**REQUIREMENT**
Whenever the string "ratio" turns up in a line below, that line should be copied.

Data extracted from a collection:
────────────────────

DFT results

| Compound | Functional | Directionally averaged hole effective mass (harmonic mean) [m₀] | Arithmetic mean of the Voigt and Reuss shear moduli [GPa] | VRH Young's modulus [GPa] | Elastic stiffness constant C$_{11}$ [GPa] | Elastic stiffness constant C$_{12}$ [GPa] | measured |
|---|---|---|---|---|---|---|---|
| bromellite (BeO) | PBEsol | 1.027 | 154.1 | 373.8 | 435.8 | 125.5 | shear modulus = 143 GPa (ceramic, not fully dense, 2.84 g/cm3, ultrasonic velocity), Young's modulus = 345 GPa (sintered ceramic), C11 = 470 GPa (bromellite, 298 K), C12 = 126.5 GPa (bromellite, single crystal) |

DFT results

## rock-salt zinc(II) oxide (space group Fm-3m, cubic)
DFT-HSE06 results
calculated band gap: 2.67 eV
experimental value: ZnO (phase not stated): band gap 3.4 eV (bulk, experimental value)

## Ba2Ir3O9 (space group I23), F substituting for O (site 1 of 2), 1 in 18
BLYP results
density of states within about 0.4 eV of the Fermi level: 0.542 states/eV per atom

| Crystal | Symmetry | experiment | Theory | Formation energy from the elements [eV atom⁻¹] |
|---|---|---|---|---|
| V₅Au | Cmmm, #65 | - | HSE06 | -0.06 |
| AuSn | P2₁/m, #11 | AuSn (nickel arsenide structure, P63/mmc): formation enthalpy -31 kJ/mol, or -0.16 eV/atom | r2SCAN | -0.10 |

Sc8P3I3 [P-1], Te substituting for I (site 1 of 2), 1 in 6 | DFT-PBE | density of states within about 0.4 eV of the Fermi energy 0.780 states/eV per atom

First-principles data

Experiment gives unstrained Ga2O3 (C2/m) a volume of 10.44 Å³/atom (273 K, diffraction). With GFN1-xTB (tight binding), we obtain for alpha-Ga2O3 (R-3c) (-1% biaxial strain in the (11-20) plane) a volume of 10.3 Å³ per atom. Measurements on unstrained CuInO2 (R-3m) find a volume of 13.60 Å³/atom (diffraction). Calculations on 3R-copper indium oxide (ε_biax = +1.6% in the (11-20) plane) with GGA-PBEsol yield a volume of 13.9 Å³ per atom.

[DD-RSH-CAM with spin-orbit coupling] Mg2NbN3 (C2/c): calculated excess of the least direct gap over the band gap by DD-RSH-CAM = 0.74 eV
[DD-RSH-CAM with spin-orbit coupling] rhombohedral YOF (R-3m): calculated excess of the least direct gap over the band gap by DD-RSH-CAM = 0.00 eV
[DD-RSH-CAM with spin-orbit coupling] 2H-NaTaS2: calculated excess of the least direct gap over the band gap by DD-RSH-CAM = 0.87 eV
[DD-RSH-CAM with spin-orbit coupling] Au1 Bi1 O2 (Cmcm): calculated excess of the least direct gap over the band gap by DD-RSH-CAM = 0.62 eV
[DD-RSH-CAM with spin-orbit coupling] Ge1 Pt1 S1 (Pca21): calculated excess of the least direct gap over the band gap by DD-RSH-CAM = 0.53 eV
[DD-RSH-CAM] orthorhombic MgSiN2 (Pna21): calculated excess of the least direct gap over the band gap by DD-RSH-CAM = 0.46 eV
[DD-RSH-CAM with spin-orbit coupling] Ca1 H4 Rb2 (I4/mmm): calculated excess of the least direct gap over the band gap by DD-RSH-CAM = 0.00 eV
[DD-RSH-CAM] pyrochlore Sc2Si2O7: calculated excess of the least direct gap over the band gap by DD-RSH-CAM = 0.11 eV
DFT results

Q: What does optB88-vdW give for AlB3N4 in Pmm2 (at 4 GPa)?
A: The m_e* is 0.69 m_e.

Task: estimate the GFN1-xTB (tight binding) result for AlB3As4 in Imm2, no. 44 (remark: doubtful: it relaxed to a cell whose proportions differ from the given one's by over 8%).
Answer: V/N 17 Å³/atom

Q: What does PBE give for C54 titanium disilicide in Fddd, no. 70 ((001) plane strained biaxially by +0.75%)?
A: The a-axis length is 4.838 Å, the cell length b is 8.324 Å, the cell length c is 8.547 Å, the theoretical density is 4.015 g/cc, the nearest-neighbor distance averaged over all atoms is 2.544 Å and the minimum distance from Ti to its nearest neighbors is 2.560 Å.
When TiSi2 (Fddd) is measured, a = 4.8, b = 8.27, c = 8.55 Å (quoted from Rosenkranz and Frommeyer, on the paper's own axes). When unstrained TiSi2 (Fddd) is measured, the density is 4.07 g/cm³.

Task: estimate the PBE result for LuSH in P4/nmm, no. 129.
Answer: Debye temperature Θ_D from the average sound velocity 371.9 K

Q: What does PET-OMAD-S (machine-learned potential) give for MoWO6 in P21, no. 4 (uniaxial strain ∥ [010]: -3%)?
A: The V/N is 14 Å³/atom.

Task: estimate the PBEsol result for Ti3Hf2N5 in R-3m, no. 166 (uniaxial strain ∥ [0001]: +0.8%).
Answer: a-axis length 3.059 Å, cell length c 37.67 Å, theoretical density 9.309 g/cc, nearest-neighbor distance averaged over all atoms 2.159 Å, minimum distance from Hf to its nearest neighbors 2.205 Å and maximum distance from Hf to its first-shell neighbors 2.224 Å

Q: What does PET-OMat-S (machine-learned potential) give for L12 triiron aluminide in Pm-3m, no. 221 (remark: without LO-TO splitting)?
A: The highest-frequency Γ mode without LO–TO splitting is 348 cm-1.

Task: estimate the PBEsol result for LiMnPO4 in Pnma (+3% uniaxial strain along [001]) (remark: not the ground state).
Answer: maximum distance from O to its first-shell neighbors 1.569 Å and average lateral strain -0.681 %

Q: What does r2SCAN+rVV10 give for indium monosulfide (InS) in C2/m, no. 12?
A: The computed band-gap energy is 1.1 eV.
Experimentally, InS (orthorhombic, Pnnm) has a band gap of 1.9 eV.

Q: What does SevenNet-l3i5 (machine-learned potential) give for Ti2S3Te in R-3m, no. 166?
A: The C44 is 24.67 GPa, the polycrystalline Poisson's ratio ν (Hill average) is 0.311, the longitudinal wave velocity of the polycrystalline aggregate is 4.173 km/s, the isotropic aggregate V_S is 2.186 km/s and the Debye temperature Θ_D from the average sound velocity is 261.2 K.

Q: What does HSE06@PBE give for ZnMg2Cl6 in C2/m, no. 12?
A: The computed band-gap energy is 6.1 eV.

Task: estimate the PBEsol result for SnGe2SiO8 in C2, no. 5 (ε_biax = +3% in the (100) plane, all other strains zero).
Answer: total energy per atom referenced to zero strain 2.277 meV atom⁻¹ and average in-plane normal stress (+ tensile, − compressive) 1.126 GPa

────────────────────

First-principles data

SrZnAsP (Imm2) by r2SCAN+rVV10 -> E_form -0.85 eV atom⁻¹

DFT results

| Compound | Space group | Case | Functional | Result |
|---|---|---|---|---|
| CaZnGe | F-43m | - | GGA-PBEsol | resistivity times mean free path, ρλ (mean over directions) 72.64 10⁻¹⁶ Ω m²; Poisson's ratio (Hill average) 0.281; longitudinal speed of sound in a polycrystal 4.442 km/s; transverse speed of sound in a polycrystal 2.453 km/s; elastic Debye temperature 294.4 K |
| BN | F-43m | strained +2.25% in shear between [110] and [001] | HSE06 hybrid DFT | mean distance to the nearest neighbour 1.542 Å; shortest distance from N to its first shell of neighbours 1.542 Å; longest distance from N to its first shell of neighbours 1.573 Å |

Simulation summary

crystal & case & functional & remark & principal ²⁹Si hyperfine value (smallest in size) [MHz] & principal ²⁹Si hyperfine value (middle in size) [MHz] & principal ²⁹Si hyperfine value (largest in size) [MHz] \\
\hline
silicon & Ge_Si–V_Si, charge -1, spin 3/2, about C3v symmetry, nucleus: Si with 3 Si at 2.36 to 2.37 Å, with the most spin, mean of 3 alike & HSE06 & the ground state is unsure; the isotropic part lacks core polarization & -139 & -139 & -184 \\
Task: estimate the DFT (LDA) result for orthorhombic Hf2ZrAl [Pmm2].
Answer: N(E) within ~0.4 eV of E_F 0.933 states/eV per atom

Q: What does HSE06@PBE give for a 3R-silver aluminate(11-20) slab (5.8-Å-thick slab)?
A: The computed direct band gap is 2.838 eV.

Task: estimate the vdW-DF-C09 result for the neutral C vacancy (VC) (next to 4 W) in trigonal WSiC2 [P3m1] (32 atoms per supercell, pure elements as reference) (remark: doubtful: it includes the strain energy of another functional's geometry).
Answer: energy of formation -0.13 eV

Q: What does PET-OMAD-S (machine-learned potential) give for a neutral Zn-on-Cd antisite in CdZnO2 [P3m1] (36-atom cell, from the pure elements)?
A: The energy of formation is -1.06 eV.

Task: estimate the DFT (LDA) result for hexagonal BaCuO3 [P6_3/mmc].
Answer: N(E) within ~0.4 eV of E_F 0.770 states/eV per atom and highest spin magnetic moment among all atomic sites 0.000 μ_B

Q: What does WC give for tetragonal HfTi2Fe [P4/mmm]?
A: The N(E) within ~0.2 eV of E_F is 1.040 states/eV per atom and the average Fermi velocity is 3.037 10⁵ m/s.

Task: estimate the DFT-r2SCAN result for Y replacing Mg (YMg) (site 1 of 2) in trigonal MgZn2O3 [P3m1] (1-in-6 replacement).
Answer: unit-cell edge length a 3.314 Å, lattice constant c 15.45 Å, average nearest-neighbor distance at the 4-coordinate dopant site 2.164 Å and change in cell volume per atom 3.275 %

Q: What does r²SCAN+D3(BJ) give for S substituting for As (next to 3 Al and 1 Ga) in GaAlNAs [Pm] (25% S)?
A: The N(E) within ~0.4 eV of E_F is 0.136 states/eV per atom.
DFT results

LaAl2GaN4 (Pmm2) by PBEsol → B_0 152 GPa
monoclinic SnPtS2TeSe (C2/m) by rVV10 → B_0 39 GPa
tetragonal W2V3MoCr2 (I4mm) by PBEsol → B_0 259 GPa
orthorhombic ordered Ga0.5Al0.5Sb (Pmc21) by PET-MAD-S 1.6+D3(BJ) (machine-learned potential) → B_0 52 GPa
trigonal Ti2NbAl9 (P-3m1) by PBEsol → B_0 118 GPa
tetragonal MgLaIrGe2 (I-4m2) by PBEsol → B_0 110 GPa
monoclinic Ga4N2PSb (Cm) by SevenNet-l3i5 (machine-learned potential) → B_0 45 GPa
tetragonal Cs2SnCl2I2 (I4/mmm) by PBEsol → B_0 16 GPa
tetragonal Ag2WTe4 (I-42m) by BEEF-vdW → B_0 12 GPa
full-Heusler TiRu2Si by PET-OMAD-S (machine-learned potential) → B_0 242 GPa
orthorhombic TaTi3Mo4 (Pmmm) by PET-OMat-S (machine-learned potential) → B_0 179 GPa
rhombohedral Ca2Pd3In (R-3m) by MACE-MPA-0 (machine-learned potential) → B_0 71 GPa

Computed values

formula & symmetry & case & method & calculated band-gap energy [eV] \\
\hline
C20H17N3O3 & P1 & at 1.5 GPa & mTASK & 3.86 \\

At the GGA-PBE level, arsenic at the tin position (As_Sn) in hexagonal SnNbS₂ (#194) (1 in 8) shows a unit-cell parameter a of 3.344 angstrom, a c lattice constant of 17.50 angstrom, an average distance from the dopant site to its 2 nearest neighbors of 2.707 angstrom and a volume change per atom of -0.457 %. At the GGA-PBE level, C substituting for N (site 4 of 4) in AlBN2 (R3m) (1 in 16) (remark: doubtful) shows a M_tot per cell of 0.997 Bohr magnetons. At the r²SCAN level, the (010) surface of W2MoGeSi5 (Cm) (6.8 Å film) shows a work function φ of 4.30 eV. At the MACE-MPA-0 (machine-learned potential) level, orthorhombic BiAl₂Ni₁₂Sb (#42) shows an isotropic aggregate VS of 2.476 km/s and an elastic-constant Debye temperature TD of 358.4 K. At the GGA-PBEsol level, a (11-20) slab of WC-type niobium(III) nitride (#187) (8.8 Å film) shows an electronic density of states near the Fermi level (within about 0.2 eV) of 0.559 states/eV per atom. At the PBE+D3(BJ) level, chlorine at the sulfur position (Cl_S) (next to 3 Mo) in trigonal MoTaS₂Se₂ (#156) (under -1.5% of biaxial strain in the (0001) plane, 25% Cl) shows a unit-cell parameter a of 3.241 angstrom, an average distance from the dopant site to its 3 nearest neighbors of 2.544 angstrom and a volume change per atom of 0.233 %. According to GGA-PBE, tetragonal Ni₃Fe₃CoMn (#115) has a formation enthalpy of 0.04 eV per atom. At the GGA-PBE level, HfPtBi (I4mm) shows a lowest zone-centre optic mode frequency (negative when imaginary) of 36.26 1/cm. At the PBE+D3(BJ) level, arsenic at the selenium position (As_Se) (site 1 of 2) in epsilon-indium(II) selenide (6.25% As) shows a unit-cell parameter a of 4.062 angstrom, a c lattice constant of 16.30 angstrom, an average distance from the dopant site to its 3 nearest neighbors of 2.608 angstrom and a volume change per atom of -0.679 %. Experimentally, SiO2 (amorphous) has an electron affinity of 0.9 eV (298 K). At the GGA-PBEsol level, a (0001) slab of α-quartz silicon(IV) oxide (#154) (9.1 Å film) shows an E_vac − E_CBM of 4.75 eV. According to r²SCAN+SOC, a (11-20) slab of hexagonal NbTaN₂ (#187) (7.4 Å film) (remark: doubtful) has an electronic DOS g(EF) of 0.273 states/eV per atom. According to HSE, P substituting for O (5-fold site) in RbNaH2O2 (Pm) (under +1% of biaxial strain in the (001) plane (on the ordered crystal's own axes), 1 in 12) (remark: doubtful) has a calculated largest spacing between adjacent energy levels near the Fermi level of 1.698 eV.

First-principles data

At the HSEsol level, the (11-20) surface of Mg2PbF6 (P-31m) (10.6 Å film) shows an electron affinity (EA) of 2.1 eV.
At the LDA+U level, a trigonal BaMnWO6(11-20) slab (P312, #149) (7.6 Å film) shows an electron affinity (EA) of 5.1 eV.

────────────────────

**ANSWER SECTION**
A: The C44 is 24.67 GPa, the polycrystalline Poisson's ratio ν (Hill average) is 0.311, the longitudinal wave velocity of the polycrystalline aggregate is 4.173 km/s, the isotropic aggregate V_S is 2.186 km/s and the Debye temperature Θ_D from the average sound velocity is 261.2 K.
| CaZnGe | F-43m | - | GGA-PBEsol | resistivity times mean free path, ρλ (mean over directions) 72.64 10⁻¹⁶ Ω m²; Poisson's ratio (Hill average) 0.281; longitudinal speed of sound in a polycrystal 4.442 km/s; transverse speed of sound in a polycrystal 2.453 km/s; elastic Debye temperature 294.4 K |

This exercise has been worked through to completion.